Work required: Copy out the entire listing word for word.

Information shown:
-.-.-

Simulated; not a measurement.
{"formula": "MgBe2S3", "space_group": "Cc", "property": "elastic stiffness", "method": {"name": "r²SCAN, from the stresses under strains of about 1% with the atoms relaxed, at 0 K", "program": "dft", "known_error": "In our tests of r²SCAN on semiconductors and insulators without moments, the bulk modulus was typically 6% from the measured one (167 crystals), and the shear modulus 4%, mostly too high (57)."}, "notes": ["The constants are the independent ones, in Voigt's notation, with x along a and y in the plane of a and b.", "The first three moduli are a polycrystal's, as Hill's means of Reuss's and Voigt's bounds, and they give the sound speeds and the Debye temperature. The hydrostatic bulk modulus is a single crystal's, in the limit of zero pressure. The minimum conductivity is Cahill's estimate of what vibrations alone would carry in the same solid fully disordered, at high temperature, and isn't the crystal's.", "An elastically stable crystal can still have unstable vibrations.", "The remaining notes are on the crystal's structure and ground state.", "The gap in r²SCAN is typically 20 to 30% too narrow, by our tests."], "values": {"bulk_modulus_GPa": 81.6, "shear_modulus_GPa": 43.0, "young_modulus_GPa": 110, "poisson_ratio": 0.28, "elastically_stable": true, "elastic_constants_GPa": {"C11": 149, "C12": 57.6, "C13": 40.0, "C22": 152, "C23": 46.3, "C33": 147, "C44": 43.3, "C55": 35.2, "C66": 47.1, "C15": 15.7, "C25": -11.5, "C35": -0.9, "C46": -13.5}, "density_g_per_cm3": 2.27, "hydrostatic_bulk_modulus_GPa": 81.4, "bulk_modulus_bounds_GPa": [81.4, 81.8], "shear_modulus_bounds_GPa": [40.6, 45.4], "universal_anisotropy_index": 0.6, "bulk_over_shear_modulus": 1.9, "young_moduli_along_x_y_z_GPa": [113, 115, 129], "linear_compressibilities_along_x_y_z_per_TPa": [4.15, 3.58, 4.55], "longitudinal_sound_speed_km_per_s": 7.82, "transverse_sound_speed_km_per_s": 4.35, "mean_sound_speed_km_per_s": 4.84, "debye_temperature_K": 562, "minimum_lattice_thermal_conductivity_W_per_m_K": 1.4}, "structure": {"cell": {"a": 6.264, "b": 10.977, "c": 6.203, "beta": 108.31}, "sites": [["Mg", "4a", 0, 0.0883, 0], ["Be", "4a", 0.0028, 0.4168, 0.994], ["Be", "4a", 0.4956, 0.243, 0.9931], ["S", "4a", 0.3538, 0.3978, 0.0944], ["S", "4a", 0.3583, 0.2302, 0.627], ["S", "4a", 0.4072, 0.0803, 0.1303]], "relaxed_in": "r²SCAN", "starting_structure": "a calculated one from the Alexandria database"}, "ground_state": {"method": "r²SCAN", "program": "dft", "energy_above_hull_meV_per_atom": 66, "magnetic_order": "none"}, "run_times": {"this_property": ["r²SCAN relaxation in a fixed cell for the elastic constants, 9 runs (12 atoms, 96 k-points): from 22 s (3 steps) to 46 s (4 steps) on 4 vCPUs, summing to 5.1 min."]}}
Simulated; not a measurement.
{"formula": "BaClF", "space_group": "P4/nmm", "property": "electronic permittivity and Born charges", "method": {"name": "HSE06 perturbation theory, with the ions held, on the structure from r²SCAN", "program": "dft", "known_error": "In our tests of HSE06 on 19 crystals without moments, the electronic permittivity was typically 2% from the measured one, and at worst 35% too low."}, "notes": ["The indices and the reflectance, at normal incidence, hold well below the gap and above the vibrations, and the polarisability is by Clausius and Mossotti's relation. A single permittivity is a mean over directions, and the single index and the reflectance follow from the mean electronic permittivity. The principal indices are listed lowest first, and the birefringence is their spread.", "Tensors have x along a and y in the plane of a and b, and a Born tensor is that of the atom at its site's listed position, with a row for each direction of the field.", "The structure's stability wasn't tested in HSE06.", "The remaining notes are on the crystal's structure and ground state.", "The gap of a halide in r²SCAN is typically 25 to 35% too narrow, by our tests."], "structure": {"origin_choice": 2, "cell": {"a": 4.405, "c": 7.24}, "sites": [["Ba", "2c", 0.25, 0.25, 0.2039], ["Cl", "2c", 0.25, 0.25, 0.6495], ["F", "2a", 0.75, 0.25, 0]], "relaxed_in": "r²SCAN", "starting_structure": "a measured one from the Crystallography Open Database"}, "values": {"electronic_permittivity": 2.76, "refractive_index": 1.66, "principal_refractive_indices": [1.651, 1.664, 1.664], "birefringence": 0.013, "reflectance_below_the_gap": 0.062, "electronic_polarisability_Å3_per_formula_unit": 6.19, "electronic_permittivity_tensor": [[2.77, 0, 0], [0, 2.77, 0], [0, 0, 2.73]], "born_charges_e": [{"site": "Ba", "mean": 2.67, "tensor": [[2.68, 0, 0], [0, 2.68, 0], [0, 0, 2.65]]}, {"site": "Cl", "mean": -1.25, "tensor": [[-1.3, 0, 0], [0, -1.3, 0], [0, 0, -1.16]]}, {"site": "F", "mean": -1.42, "tensor": [[-1.38, 0, 0], [0, -1.38, 0], [0, 0, -1.49]]}]}, "measured": ["The measured refractive index is 1.648, for light polarised along c, on a powder (Swanson et al., NBS Monograph 25, Section 10, 1972).", "The measured refractive index is 1.66, for light polarised in the basal plane, on a powder (Swanson et al., NBS Monograph 25, Section 10, 1972).", "An index that is measured with visible or near-infrared light lies above its long-wavelength limit, and the more so the nearer the light is to the gap.", "Measured: refractive index 1.64 (tetragonal, single value).", "Measured: refractive index 1.64 (tetragonal, at 589 nm)."], "ground_state": {"method": "r²SCAN", "program": "dft", "energy_above_hull_meV_per_atom": 0, "magnetic_order": "none"}, "run_times": {"this_property": ["HSE06 single point (6 atoms, 16 k-points): 9 s on 16 vCPUs (Intel Xeon).", "HSE06 DFPT permittivity and Born charges with their ground state (6 atoms, 16 k-points, 16-point k-mesh for the field's response in a reduced basis, 192-point k-mesh for the sum of the electric susceptibility, 3×3×3 k-mesh for the exact exchange in that response): 11 min on 16 vCPUs (Intel Xeon).", "Together these used 2.9 vCPU-hours."]}}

-.-.-

Your solution:
Simulated; not a measurement.
{"formula": "MgBe2S3", "space_group": "Cc", "property": "elastic stiffness", "method": {"name": "r²SCAN, from the stresses under strains of about 1% with the atoms relaxed, at 0 K", "program": "dft", "known_error": "In our tests of r²SCAN on semiconductors and insulators without moments, the bulk modulus was typically 6% from the measured one (167 crystals), and the shear modulus 4%, mostly too high (57)."}, "notes": ["The constants are the independent ones, in Voigt's notation, with x along a and y in the plane of a and b.", "The first three moduli are a polycrystal's, as Hill's means of Reuss's and Voigt's bounds, and they give the sound speeds and the Debye temperature. The hydrostatic bulk modulus is a single crystal's, in the limit of zero pressure. The minimum conductivity is Cahill's estimate of what vibrations alone would carry in the same solid fully disordered, at high temperature, and isn't the crystal's.", "An elastically stable crystal can still have unstable vibrations.", "The remaining notes are on the crystal's structure and ground state.", "The gap in r²SCAN is typically 20 to 30% too narrow, by our tests."], "values": {"bulk_modulus_GPa": 81.6, "shear_modulus_GPa": 43.0, "young_modulus_GPa": 110, "poisson_ratio": 0.28, "elastically_stable": true, "elastic_constants_GPa": {"C11": 149, "C12": 57.6, "C13": 40.0, "C22": 152, "C23": 46.3, "C33": 147, "C44": 43.3, "C55": 35.2, "C66": 47.1, "C15": 15.7, "C25": -11.5, "C35": -0.9, "C46": -13.5}, "density_g_per_cm3": 2.27, "hydrostatic_bulk_modulus_GPa": 81.4, "bulk_modulus_bounds_GPa": [81.4, 81.8], "shear_modulus_bounds_GPa": [40.6, 45.4], "universal_anisotropy_index": 0.6, "bulk_over_shear_modulus": 1.9, "young_moduli_along_x_y_z_GPa": [113, 115, 129], "linear_compressibilities_along_x_y_z_per_TPa": [4.15, 3.58, 4.55], "longitudinal_sound_speed_km_per_s": 7.82, "transverse_sound_speed_km_per_s": 4.35, "mean_sound_speed_km_per_s": 4.84, "debye_temperature_K": 562, "minimum_lattice_thermal_conductivity_W_per_m_K": 1.4}, "structure": {"cell": {"a": 6.264, "b": 10.977, "c": 6.203, "beta": 108.31}, "sites": [["Mg", "4a", 0, 0.0883, 0], ["Be", "4a", 0.0028, 0.4168, 0.994], ["Be", "4a", 0.4956, 0.243, 0.9931], ["S", "4a", 0.3538, 0.3978, 0.0944], ["S", "4a", 0.3583, 0.2302, 0.627], ["S", "4a", 0.4072, 0.0803, 0.1303]], "relaxed_in": "r²SCAN", "starting_structure": "a calculated one from the Alexandria database"}, "ground_state": {"method": "r²SCAN", "program": "dft", "energy_above_hull_meV_per_atom": 66, "magnetic_order": "none"}, "run_times": {"this_property": ["r²SCAN relaxation in a fixed cell for the elastic constants, 9 runs (12 atoms, 96 k-points): from 22 s (3 steps) to 46 s (4 steps) on 4 vCPUs, summing to 5.1 min."]}}
Simulated; not a measurement.
{"formula": "BaClF", "space_group": "P4/nmm", "property": "electronic permittivity and Born charges", "method": {"name": "HSE06 perturbation theory, with the ions held, on the structure from r²SCAN", "program": "dft", "known_error": "In our tests of HSE06 on 19 crystals without moments, the electronic permittivity was typically 2% from the measured one, and at worst 35% too low."}, "notes": ["The indices and the reflectance, at normal incidence, hold well below the gap and above the vibrations, and the polarisability is by Clausius and Mossotti's relation. A single permittivity is a mean over directions, and the single index and the reflectance follow from the mean electronic permittivity. The principal indices are listed lowest first, and the birefringence is their spread.", "Tensors have x along a and y in the plane of a and b, and a Born tensor is that of the atom at its site's listed position, with a row for each direction of the field.", "The structure's stability wasn't tested in HSE06.", "The remaining notes are on the crystal's structure and ground state.", "The gap of a halide in r²SCAN is typically 25 to 35% too narrow, by our tests."], "structure": {"origin_choice": 2, "cell": {"a": 4.405, "c": 7.24}, "sites": [["Ba", "2c", 0.25, 0.25, 0.2039], ["Cl", "2c", 0.25, 0.25, 0.6495], ["F", "2a", 0.75, 0.25, 0]], "relaxed_in": "r²SCAN", "starting_structure": "a measured one from the Crystallography Open Database"}, "values": {"electronic_permittivity": 2.76, "refractive_index": 1.66, "principal_refractive_indices": [1.651, 1.664, 1.664], "birefringence": 0.013, "reflectance_below_the_gap": 0.062, "electronic_polarisability_Å3_per_formula_unit": 6.19, "electronic_permittivity_tensor": [[2.77, 0, 0], [0, 2.77, 0], [0, 0, 2.73]], "born_charges_e": [{"site": "Ba", "mean": 2.67, "tensor": [[2.68, 0, 0], [0, 2.68, 0], [0, 0, 2.65]]}, {"site": "Cl", "mean": -1.25, "tensor": [[-1.3, 0, 0], [0, -1.3, 0], [0, 0, -1.16]]}, {"site": "F", "mean": -1.42, "tensor": [[-1.38, 0, 0], [0, -1.38, 0], [0, 0, -1.49]]}]}, "measured": ["The measured refractive index is 1.648, for light polarised along c, on a powder (Swanson et al., NBS Monograph 25, Section 10, 1972).", "The measured refractive index is 1.66, for light polarised in the basal plane, on a powder (Swanson et al., NBS Monograph 25, Section 10, 1972).", "An index that is measured with visible or near-infrared light lies above its long-wavelength limit, and the more so the nearer the light is to the gap.", "Measured: refractive index 1.64 (tetragonal, single value).", "Measured: refractive index 1.64 (tetragonal, at 589 nm)."], "ground_state": {"method": "r²SCAN", "program": "dft", "energy_above_hull_meV_per_atom": 0, "magnetic_order": "none"}, "run_times": {"this_property": ["HSE06 single point (6 atoms, 16 k-points): 9 s on 16 vCPUs (Intel Xeon).", "HSE06 DFPT permittivity and Born charges with their ground state (6 atoms, 16 k-points, 16-point k-mesh for the field's response in a reduced basis, 192-point k-mesh for the sum of the electric susceptibility, 3×3×3 k-mesh for the exact exchange in that response): 11 min on 16 vCPUs (Intel Xeon).", "Together these used 2.9 vCPU-hours."]}}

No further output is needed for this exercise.